Brendan Byrnes: Do you think investors can look at companies that are using these strategies, and say, "These may be a better investment, down the road?" Can this be a tool for investors as well, when looking at the stock market?
Roger Martin: Absolutely. I really think that it's a way of analyzing companies and just asking yourself the question, from the outside -- you'll never have as much information as the insiders but you can still analyze it -- and say, "Well, where are they playing? Do they have a proposition that actually is winning with the customers?"

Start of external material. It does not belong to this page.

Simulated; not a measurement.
{"formula": "Ba5Mg", "space_group": "Cmmm", "property": "Bader charges", "method": {"name": "r²SCAN, with Bader's analysis of the density", "program": "our DFT code", "known_error": "In our tests on over 100 crystals, our DFT code's and VASP's mean charges of an element differed by 0.01 e in the median, and by about 0.3 e at most, in perchlorates, where our DFT code's match a calculation with all the electrons."}, "notes": ["Sites are numbered by element in the order of the structure's list, and are given only where an element's atoms differ by 0.05 e or more.", "A Bader charge is not an oxidation state: in a salt it's usually smaller, and in an alloy it also counts how the atoms share the space.", "Our own script averages the atoms' charges, and gives any maximum of the density on a bond between two like atoms of a non-metal or metalloid to those atoms."], "caution": "Some of these results are doubtful; see the notes after them.", "values": {"mean_charges_e": null}, "structure": {"cell": {"a": 6.287, "b": 16.618, "c": 6.386}, "sites": [["Ba", "2a", 0, 0, 0], ["Ba", "4i", 0, 0.3457, 0], ["Ba", "4j", 0, 0.147, 0.5], ["Mg", "2c", 0.5, 0, 0.5]], "relaxed_in": "r²SCAN", "starting_structure": "a calculated one from the Alexandria database"}, "ground_state": {"method": "r²SCAN", "program": "our DFT code", "energy_above_hull_meV_per_atom": 67, "magnetic_order": "ferrimagnetic", "kind_of_order_is_decided_in_this_method": false}, "notes_on_the_results": {"notes": ["A run for this analysis departs from the ground state's: a moment differs by 0.30 μB. So one of the two isn't converged, or they are in different states. For that reason its figures, which follow, don't count as the crystal's values.", "Bader charges, in e, as each element's mean: Ba +0.35 and Mg −1.73.", "Where an element's atoms differ, their charges by site are: Ba1 −0.21, Ba2 +0.56 and Ba3 +0.41.", "The atoms' regions have mean volumes, in Å³, of: Ba 52.6 and Mg 70.7.", "The remaining notes are on the crystal's structure and ground state.", "Another structure of this formula, one from Alexandria in space group P4/mmm, lies 58 meV per atom below the crystal.", "The magnetic order is undecided, since a rougher run with opposed spins, which are slight within the atomic spheres, ended near or below parallel spins and wasn't followed up. DFT often gives a metal weak moments that the real one lacks, so this one's may not be real."]}, "run_times": {"this_property": ["Our DFT code, r²SCAN single point with Bader charges, 2 runs (6 atoms, 270 k-points, spin-polarised): 58 s to 2.9 min each on 16 vCPUs (Intel Xeon)."]}}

I give Jeff Immelt a bunch of credit. I think he inherited a company that maybe had had a Where to Play that expanded a little bit too much, and maybe wasn't as precise about its How to Win. I think he's trimming back on areas that are less advantaged, for him.
Good businesses -- NBC Universal, a great business -- but it fits better with Comcast (NASDAQ:CMCSA). When the deal closes, it'll be fully at Comcast. GE Capital (NYSE:GE), which became a more sprawling empire of things that really worked well and didn't work so well has been shrunk back ...
Brendan: Got in a little bit of trouble back in ...
Roger: [laughs] In 2008? Absolutely.
I think investors, hopefully, are looking at that and saying, "Wow, that's getting to be a more precise strategy, where we can understand why they're playing where they are, and how they're intending to win in each of those places," and would like that.